World War II 1940–1945

  1. United States attempts to isolate itself from war in Europe, offering only limited support to Allied powers

  2. Japan bombs Pearl Harbor in 1941, launching United States fully into World War II in both European and Pacific theaters

  3. U.S. industry, powered in part by women entering workforce for first time, creates unprecedented numbers of planes, tanks, and supplies for soldiers overseas

  4. Allies negotiate terms of victory and lay foundation for postwar world order

 
1940   USSR invades Finland
 
  Germany’s blitzkrieg war conquers most of Western Europe
 
  Germany, Italy, and Japan sign Tripartite Agreement
 
  Government of Vichy France established in collaboration with Germany
 
  Germany firebombs London in Battle of Britain
 
  Isolationist group America First Committee founded; led by Charles Lindbergh
 
  Richard Wright publishes novel Native Son
 
  FDR reelected president for unprecedented third term
 
  United States and Britain sign destroyers-for-bases deal
 
  Selective Training and Service Act requires peacetime conscription
 
1941   Fair Employment Practices Committee established to guard against discrimination in government and war-industry hiring
 
  Lend-Lease Act provides U.S. loan aid to Britain, USSR, other Allied powers
 
  Germany invades USSR
 
  FDR and British Prime Minister Winston Churchill sign Atlantic Charter
 
  Japan occupies Indochina
 
  Japan attacks U.S. naval base at Pearl Harbor, Hawai'i (December 7), killing nearly 2,400 Americans; United States declares war on Japan (December 8)
 
  Germany and Italy declare war on United States (December 11)
____________
* _Required action_
Using the World War II timeline, give short answers to the following:
(a) Who led the America First Committee?
(b) What was the Fair Employment Practices Committee established to guard against?
(c) On what date in December 1941 did the United States declare war on Japan?

* _Dataset section_
____________
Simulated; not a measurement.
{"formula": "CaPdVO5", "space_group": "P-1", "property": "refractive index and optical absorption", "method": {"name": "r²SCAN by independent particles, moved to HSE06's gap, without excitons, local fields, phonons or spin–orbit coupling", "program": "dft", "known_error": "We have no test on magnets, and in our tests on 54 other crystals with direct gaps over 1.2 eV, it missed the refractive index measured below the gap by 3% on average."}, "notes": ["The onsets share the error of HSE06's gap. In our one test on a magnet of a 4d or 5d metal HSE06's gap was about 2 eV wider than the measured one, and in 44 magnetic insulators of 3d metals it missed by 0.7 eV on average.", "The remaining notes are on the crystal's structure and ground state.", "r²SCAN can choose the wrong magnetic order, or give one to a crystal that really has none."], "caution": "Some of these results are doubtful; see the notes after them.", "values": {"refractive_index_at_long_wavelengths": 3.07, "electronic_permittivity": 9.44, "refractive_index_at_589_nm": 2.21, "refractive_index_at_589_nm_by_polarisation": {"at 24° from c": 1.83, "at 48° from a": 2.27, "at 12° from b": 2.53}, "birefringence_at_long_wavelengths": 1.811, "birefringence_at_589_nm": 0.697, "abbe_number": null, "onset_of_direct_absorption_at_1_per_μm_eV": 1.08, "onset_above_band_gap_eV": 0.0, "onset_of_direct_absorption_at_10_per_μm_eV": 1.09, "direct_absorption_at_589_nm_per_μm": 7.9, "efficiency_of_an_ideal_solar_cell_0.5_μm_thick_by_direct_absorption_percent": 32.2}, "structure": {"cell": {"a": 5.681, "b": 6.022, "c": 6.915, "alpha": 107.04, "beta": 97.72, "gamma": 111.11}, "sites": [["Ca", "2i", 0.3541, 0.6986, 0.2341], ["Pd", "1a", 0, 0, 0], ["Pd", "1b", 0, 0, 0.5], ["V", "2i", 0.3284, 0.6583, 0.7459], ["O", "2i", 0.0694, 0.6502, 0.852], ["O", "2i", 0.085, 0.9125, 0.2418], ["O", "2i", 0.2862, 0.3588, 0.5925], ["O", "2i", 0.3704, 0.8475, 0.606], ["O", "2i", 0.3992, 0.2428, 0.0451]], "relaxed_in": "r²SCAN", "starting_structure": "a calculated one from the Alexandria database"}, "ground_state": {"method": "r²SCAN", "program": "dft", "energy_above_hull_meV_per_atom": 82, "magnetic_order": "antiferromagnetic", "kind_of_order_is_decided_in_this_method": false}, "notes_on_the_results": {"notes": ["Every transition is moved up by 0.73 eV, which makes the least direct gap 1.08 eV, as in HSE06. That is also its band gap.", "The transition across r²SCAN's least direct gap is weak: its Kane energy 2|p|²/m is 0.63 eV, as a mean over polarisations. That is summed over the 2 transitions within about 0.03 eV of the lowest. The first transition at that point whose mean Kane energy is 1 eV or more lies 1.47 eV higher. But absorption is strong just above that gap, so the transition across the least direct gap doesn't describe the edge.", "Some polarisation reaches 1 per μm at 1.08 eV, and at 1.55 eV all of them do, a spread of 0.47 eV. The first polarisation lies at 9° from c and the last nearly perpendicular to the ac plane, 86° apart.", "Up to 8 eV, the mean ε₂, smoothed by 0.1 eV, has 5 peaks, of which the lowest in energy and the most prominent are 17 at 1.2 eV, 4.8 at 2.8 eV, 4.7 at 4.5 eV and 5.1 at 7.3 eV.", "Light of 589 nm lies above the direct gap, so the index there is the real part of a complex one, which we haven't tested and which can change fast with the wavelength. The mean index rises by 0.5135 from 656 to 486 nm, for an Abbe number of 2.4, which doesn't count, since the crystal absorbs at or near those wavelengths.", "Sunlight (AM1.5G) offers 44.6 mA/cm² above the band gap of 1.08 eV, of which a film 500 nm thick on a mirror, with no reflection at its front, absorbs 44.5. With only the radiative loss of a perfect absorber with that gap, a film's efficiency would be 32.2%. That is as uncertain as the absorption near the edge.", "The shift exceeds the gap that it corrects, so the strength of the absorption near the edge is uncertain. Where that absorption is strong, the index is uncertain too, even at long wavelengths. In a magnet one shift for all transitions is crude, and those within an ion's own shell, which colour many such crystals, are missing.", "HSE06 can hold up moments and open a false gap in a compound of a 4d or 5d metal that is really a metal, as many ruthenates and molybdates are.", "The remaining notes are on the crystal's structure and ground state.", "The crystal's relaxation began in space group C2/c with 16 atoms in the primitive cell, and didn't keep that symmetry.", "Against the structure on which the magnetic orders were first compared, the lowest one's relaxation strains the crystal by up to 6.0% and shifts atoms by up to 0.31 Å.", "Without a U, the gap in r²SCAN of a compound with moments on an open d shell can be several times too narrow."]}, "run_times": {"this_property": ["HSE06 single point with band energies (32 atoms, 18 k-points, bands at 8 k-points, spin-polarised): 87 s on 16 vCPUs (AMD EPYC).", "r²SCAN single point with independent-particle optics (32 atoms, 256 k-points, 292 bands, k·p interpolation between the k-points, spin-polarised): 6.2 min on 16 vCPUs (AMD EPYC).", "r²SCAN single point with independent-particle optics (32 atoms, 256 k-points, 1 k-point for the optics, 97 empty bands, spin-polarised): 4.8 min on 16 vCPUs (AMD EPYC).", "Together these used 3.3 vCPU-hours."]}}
____________
* _Result_
(a) Charles Lindbergh
(b) Discrimination in government and war-industry hiring
(c) December 8